To me, Women’s History Month is a time to highlight and reflect on women and their contributions to the world and society throughout history.
I previously worked for a company called Olympia Entertainment in the Detroit area and one of the venues that we managed was the Detroit Zoo. I was stationed there for seven years and oversaw all events, promotions, and group sales. I was then promoted to the position of General Manager of Zoo Services overseeing concessions, merchandise, and grounds (in addition to my initial responsibilities). I was the first female to hold this position at the zoo. There was a gentleman about 20 years my senior that had been at the zoo for many years in management when we took over the contract. He was my toughest person to win over, to date as he felt that I did not deserve the position based solely on my age and my gender. It was not an easy feat and very challenging. I had many candid, honest, uncomfortable conversations with him that made me grow as a person, a manager, and a leader. I frequently asked for his input and advice as he had years of experience and a wealth of knowledge to share. I made sure to make him feel heard, that he was a valuable member of the team, and that his insight was appreciated. I also shared my perspective as a fresh set of eyes and a different way of doing business that should be considered. In the end, he learned to respect me and it was a mutually rewarding business relationship that helped build a very strong management team.

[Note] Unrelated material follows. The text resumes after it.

DFT results

HSE06@PBE run on SnPbSeS, two-dimensional crystal finished: calculated energy gap = 1.7 eV
r2SCAN run on Pt2SnS2TeSe3, two-dimensional crystal finished: calculated energy gap = 1.7 eV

4. What advice do you have for young women who are aspiring to follow their dreams?
Set goals, work towards those goals, don’t take no for an answer, never sell yourself short, know your worth and your value, always believe in yourself, always remember that you are enough and you can achieve anything. If you are applying for a job, do your research and your homework and the future is yours!
I have fought for equality in the workplace through the positions that I have sought and held in the past. I have also fought for other women while mentoring them, not only at SVSU with student workers, but also at other positions throughout my career. One of my favorite parts of my job is mentoring students to become leaders. Helping them to build their life and business skills and to develop them to move on to their next roles in life is so personally rewarding to me as I see their success stories as they move on in life.
I was very blessed in life growing up to have a very strong relationship with my dad and he was definitely my role model. Being the youngest child of five, I was given the label of ‘daddies little girl’, a label that I wore proudly for 45 years until my father passed away. My dad was a strong family man who lived first and foremost for the love of his family. He taught me very strong work ethics, to always be kind, help others, the importance of laughter, the value of friendships, and the foundation of religion. For all of these reasons and so many others; my dad was my role model and my person in life. I could call him when I had a question about business, about religion, about life in general. I was very fortunate to have such a role model in life.
7. If you could have dinner with any woman figure dead or alive who would you choose and why?
I would LOVE to have dinner with Maya Angelou! She is so incredibly inspiring to me. I could listen to her speak for days. Her voice is so calming but her words are so powerful and moving. I love reading her poetry and her quotes. I just can’t get enough of her! I even named my cat Maya!
My hope for the next generation of women and girls is that they will see more equality across the board in the workplace and society than they have in the past. That they will be raised to know their worth, their value, and stand up for their rights as they move this country in a forward direction for themselves and for future generations.